DESCRIPTION OF THE TASK: Where in the data below does the word "come" appear? Copy each line that holds it.

Collection entries:
++++++++++
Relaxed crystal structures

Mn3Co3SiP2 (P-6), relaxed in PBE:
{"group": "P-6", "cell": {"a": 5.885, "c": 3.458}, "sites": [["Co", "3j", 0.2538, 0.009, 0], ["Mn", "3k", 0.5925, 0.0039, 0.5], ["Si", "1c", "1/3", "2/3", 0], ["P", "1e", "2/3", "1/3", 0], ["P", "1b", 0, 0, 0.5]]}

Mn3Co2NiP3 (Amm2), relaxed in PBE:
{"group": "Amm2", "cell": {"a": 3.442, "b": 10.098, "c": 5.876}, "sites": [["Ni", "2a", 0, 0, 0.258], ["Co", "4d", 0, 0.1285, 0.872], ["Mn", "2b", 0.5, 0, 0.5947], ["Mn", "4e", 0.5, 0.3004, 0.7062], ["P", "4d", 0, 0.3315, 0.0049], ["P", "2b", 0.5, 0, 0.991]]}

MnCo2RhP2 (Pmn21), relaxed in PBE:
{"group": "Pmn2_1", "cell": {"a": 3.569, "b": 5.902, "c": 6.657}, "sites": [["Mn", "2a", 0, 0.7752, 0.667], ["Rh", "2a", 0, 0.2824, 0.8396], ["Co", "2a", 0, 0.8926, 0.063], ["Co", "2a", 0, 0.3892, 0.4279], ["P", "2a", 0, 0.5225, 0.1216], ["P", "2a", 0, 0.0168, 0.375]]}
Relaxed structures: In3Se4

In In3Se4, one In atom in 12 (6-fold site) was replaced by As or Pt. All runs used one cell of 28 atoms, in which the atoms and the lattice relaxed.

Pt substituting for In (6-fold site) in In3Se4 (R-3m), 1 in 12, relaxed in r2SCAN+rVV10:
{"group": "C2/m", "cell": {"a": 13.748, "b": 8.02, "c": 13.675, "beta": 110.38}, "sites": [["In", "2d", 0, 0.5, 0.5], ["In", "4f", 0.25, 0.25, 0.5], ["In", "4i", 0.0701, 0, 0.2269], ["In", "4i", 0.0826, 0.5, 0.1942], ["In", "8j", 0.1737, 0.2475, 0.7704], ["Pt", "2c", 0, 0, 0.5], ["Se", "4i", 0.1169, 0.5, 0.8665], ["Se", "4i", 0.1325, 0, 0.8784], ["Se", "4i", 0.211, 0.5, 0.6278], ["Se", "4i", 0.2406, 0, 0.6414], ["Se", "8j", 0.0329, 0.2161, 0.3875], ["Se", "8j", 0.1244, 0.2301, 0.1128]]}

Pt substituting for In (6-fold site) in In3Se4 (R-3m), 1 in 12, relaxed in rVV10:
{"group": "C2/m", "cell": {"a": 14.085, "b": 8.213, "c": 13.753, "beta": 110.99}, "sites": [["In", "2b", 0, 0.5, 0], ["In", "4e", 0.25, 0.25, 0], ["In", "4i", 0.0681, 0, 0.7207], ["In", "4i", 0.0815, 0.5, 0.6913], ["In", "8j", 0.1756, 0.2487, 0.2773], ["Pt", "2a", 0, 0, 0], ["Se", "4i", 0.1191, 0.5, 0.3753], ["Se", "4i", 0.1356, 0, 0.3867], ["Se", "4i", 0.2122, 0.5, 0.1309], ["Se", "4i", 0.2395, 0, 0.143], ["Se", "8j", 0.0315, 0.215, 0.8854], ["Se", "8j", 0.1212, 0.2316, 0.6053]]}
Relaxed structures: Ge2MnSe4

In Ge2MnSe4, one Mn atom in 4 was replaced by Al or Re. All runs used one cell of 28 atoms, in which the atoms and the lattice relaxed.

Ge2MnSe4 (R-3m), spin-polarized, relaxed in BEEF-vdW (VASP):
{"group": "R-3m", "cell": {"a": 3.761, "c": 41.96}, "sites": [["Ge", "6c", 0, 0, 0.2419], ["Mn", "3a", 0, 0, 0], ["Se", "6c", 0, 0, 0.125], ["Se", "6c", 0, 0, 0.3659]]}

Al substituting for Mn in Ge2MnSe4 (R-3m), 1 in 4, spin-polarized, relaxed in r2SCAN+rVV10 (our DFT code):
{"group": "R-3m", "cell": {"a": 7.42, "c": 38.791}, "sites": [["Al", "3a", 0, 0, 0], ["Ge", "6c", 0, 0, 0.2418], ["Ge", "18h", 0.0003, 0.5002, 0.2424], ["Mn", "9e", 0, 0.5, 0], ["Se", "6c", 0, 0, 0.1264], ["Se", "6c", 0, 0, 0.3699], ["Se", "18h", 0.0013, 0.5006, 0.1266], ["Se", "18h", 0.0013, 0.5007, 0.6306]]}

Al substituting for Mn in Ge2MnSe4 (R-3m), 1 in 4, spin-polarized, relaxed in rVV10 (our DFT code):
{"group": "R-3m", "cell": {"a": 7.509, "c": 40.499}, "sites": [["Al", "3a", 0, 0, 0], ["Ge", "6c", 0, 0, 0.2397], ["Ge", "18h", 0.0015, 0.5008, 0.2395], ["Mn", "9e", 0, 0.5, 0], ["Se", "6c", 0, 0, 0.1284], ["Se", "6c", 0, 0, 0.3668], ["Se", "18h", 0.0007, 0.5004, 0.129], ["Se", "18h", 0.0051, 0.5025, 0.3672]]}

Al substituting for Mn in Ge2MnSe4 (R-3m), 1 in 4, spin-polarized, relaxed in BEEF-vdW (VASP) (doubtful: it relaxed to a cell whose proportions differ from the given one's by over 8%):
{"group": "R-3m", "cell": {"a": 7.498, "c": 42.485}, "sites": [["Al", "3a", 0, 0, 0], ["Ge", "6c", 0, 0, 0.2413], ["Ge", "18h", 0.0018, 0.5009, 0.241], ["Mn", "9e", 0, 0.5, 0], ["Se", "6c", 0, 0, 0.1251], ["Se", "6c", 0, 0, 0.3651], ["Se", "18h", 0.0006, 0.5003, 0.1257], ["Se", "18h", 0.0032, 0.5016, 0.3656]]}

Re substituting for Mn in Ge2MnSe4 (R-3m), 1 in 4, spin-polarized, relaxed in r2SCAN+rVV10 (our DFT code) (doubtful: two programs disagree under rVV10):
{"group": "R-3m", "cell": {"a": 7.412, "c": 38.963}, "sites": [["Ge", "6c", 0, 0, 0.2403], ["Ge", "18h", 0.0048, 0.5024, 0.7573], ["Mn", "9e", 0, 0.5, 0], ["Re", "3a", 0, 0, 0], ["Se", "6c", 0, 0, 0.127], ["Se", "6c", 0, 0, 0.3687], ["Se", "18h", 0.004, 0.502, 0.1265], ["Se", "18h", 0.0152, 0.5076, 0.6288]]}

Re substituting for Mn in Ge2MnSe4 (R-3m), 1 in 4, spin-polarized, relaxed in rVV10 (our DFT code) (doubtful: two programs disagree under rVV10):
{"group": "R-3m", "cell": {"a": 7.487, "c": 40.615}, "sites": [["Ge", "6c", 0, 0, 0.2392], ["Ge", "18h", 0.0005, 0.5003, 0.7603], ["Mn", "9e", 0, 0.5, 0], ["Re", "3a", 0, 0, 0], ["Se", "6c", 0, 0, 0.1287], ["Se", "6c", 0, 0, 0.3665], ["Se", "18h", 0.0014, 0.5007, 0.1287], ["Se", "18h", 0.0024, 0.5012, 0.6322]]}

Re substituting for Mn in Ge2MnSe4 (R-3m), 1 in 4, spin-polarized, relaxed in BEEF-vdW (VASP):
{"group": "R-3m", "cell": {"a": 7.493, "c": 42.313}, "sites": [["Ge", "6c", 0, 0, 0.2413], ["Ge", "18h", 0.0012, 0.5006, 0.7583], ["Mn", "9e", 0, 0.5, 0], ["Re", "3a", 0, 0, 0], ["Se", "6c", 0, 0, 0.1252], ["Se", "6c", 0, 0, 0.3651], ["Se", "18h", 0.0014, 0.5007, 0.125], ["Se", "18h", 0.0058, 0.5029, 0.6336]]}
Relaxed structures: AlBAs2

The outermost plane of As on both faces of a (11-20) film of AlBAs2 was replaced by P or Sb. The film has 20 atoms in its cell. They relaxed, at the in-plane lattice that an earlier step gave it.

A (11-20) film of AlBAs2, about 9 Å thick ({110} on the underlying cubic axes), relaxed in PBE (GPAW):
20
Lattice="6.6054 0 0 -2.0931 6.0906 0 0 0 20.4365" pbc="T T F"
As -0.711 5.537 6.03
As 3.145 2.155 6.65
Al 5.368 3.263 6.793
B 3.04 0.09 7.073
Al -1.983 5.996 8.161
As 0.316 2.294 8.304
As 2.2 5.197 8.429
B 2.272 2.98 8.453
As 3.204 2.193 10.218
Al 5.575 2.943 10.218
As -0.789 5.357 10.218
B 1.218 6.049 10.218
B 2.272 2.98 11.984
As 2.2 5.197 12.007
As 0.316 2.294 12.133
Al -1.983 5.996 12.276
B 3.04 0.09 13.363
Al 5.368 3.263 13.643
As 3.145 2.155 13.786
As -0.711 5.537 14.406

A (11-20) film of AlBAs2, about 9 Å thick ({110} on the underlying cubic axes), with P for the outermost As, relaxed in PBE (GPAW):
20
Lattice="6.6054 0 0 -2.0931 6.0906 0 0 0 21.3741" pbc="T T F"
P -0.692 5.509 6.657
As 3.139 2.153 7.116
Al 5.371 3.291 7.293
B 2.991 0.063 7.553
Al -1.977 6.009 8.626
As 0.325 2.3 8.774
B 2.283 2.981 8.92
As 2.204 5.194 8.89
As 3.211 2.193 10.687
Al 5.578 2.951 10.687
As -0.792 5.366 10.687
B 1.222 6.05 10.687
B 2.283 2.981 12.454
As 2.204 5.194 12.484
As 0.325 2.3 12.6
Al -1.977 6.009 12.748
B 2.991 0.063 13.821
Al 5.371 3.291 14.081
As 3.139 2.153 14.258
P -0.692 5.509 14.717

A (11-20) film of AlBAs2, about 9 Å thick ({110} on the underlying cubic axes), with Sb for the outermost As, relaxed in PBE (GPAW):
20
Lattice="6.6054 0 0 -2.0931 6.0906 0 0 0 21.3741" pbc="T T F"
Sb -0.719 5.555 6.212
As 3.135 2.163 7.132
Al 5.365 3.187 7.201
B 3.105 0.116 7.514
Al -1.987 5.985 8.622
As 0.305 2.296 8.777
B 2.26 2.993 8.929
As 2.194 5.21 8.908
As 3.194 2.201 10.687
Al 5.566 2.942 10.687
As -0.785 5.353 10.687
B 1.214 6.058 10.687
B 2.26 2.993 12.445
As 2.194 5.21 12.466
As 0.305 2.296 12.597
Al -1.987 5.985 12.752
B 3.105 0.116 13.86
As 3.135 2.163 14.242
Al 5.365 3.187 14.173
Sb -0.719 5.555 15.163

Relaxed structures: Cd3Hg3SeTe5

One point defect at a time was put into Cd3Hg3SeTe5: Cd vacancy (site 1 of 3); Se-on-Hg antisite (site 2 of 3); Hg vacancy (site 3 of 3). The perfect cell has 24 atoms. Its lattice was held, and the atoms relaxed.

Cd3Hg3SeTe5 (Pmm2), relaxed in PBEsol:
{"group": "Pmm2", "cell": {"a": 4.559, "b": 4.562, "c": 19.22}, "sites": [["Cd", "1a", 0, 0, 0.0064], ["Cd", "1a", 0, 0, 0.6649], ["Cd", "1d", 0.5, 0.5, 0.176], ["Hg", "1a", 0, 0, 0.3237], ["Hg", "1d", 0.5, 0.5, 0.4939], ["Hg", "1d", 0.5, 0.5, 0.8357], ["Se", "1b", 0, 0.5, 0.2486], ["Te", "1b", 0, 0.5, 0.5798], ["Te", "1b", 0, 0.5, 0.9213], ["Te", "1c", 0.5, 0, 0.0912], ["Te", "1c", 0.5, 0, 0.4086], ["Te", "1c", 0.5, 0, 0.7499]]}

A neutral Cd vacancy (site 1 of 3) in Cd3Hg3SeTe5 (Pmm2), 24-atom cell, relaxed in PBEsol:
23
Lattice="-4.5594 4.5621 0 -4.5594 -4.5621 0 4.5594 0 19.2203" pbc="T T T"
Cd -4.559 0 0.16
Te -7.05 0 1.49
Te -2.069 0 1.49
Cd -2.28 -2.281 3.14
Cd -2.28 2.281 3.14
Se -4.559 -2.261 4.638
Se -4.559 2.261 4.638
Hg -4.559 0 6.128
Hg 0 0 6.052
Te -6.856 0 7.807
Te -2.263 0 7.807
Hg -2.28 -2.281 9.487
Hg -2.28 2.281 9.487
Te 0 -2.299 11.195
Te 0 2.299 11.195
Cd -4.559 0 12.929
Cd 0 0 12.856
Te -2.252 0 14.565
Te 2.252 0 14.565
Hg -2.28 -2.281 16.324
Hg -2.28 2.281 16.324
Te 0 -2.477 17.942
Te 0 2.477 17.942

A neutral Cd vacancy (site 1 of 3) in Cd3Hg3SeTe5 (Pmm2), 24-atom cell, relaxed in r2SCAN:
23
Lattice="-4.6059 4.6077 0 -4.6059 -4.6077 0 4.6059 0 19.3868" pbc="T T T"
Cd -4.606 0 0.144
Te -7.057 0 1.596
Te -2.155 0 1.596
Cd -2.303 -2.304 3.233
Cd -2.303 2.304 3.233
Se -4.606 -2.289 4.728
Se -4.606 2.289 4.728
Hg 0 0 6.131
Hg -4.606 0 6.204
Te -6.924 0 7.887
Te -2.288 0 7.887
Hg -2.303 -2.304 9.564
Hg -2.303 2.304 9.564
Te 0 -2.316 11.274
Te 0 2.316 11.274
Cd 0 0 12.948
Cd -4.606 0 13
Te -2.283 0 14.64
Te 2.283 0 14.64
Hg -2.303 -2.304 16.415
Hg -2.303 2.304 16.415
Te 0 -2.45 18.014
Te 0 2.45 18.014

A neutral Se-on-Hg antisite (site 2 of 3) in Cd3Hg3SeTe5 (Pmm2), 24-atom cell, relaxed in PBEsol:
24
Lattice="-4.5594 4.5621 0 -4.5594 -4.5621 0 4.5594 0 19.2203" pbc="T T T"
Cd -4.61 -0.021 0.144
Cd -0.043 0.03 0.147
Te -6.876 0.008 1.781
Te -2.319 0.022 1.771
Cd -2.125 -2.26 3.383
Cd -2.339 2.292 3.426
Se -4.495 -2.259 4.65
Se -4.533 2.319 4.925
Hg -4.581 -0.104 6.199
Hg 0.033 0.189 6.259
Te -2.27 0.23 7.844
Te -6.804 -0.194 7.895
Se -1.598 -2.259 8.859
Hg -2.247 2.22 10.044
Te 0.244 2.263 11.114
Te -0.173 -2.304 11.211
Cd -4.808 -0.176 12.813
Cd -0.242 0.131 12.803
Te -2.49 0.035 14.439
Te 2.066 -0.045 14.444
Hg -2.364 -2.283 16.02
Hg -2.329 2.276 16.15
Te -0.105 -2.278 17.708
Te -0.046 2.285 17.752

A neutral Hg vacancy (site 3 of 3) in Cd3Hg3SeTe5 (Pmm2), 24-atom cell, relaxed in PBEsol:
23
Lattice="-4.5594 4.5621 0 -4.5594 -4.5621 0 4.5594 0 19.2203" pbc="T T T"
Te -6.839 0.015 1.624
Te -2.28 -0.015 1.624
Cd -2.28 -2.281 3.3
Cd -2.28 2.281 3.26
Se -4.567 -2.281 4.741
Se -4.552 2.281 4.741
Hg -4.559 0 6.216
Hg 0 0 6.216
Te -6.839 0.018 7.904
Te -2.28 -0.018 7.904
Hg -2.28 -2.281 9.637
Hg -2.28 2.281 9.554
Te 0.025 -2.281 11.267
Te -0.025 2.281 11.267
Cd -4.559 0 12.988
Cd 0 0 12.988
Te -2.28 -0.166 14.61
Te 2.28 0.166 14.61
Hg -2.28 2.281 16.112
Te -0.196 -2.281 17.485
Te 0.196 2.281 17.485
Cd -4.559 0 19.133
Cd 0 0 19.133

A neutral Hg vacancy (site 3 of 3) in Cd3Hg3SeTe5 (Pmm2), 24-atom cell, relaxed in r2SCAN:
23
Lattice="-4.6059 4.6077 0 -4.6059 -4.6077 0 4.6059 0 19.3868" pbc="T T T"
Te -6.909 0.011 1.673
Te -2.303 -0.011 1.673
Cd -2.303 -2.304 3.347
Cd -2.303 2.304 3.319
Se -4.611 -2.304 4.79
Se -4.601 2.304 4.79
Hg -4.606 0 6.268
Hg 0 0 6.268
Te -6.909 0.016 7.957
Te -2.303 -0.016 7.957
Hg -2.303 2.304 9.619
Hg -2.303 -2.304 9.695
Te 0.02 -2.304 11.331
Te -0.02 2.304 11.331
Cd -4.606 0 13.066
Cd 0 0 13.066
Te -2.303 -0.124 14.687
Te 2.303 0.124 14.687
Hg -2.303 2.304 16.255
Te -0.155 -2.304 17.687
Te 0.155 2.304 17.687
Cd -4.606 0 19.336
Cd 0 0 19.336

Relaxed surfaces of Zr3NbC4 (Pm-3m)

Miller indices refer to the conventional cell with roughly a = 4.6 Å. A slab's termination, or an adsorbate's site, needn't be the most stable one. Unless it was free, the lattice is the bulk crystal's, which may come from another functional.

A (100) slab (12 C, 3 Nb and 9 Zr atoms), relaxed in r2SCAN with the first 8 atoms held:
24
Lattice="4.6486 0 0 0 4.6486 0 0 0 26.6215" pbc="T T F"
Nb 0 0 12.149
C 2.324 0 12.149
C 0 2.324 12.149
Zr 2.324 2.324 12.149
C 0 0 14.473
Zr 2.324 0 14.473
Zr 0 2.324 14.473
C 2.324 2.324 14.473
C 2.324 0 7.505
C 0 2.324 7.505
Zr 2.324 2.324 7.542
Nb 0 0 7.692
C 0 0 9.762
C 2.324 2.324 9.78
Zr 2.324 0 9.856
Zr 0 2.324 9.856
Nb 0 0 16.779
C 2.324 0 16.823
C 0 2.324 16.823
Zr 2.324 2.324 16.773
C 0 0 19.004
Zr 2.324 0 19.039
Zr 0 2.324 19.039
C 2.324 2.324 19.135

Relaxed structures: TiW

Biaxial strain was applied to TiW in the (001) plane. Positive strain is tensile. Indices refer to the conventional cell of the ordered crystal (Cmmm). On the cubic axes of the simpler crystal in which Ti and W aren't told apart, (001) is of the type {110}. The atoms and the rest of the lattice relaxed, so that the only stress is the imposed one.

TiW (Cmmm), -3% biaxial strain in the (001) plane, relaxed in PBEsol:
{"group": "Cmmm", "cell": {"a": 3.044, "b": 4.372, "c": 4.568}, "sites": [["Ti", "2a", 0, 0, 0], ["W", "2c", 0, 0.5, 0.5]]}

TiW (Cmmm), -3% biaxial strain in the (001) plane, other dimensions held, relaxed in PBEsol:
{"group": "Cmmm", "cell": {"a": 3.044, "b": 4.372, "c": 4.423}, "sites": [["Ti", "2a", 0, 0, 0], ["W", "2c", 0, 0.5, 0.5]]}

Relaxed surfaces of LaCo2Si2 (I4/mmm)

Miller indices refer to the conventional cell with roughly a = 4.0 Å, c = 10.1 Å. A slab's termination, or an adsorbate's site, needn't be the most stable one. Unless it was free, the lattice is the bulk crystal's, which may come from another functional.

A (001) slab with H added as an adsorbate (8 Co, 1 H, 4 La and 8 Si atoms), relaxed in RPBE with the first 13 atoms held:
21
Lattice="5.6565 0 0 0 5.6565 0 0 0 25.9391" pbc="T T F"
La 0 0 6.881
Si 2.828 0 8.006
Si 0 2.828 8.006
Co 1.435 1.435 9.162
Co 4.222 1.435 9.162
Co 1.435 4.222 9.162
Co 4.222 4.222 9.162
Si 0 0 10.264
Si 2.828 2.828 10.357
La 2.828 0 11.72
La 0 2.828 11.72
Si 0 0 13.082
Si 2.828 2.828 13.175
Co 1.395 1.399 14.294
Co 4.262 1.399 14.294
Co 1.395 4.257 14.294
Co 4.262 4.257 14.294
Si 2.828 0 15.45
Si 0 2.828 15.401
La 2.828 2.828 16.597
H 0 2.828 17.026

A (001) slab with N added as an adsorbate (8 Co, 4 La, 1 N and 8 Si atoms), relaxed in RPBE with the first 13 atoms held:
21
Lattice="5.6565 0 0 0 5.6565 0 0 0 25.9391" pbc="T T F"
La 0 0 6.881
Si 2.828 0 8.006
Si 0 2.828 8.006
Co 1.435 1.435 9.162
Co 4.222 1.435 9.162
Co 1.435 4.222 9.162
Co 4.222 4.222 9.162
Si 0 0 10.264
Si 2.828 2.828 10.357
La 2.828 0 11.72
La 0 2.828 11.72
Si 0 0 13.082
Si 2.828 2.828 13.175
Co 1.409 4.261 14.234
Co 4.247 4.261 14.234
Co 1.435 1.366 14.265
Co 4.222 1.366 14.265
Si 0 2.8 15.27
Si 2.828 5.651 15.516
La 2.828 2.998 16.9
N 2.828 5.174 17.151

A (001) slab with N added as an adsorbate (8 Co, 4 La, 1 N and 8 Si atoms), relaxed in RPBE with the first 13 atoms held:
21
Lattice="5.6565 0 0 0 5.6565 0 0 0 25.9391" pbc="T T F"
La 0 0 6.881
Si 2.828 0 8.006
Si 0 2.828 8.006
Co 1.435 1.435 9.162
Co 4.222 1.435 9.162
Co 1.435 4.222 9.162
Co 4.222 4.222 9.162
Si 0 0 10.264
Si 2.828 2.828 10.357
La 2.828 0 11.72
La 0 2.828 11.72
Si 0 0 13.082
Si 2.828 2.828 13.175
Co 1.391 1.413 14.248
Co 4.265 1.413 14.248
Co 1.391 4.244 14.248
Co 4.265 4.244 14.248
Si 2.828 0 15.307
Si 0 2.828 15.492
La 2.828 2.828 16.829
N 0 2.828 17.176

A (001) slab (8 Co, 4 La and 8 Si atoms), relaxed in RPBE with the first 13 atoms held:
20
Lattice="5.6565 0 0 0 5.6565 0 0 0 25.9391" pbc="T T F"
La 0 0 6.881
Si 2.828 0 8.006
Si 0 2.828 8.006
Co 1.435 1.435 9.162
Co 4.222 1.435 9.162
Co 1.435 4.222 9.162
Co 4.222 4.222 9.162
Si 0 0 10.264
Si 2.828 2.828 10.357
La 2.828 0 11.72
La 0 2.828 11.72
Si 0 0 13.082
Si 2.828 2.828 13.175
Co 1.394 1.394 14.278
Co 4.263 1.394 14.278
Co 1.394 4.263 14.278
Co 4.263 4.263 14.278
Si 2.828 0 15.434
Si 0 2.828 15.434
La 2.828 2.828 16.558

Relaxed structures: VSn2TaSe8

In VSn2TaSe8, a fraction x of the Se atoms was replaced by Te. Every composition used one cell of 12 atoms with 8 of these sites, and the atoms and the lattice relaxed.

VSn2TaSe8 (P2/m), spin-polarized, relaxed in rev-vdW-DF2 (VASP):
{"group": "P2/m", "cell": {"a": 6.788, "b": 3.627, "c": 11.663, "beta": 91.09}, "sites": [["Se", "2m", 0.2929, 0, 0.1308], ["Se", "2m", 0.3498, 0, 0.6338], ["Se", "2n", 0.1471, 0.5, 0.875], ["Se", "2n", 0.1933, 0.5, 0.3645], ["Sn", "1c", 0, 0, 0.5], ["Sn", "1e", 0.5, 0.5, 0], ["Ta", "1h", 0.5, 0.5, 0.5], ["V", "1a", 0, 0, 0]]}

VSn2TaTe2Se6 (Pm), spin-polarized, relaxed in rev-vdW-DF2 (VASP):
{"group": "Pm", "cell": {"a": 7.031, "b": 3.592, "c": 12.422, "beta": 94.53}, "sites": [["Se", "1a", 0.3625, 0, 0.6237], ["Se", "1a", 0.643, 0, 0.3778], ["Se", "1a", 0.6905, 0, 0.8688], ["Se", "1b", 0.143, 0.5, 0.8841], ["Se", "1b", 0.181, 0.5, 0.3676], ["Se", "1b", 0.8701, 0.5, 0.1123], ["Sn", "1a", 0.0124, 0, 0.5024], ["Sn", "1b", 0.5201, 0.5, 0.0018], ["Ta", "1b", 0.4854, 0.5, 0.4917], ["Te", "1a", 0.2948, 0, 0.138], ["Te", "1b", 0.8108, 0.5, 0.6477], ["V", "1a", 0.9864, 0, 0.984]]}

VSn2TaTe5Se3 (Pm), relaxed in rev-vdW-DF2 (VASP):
++++++++++
OUTPUT OF THE EXERCISE:
Miller indices refer to the conventional cell with roughly a = 4.6 Å. A slab's termination, or an adsorbate's site, needn't be the most stable one. Unless it was free, the lattice is the bulk crystal's, which may come from another functional.
Miller indices refer to the conventional cell with roughly a = 4.0 Å, c = 10.1 Å. A slab's termination, or an adsorbate's site, needn't be the most stable one. Unless it was free, the lattice is the bulk crystal's, which may come from another functional.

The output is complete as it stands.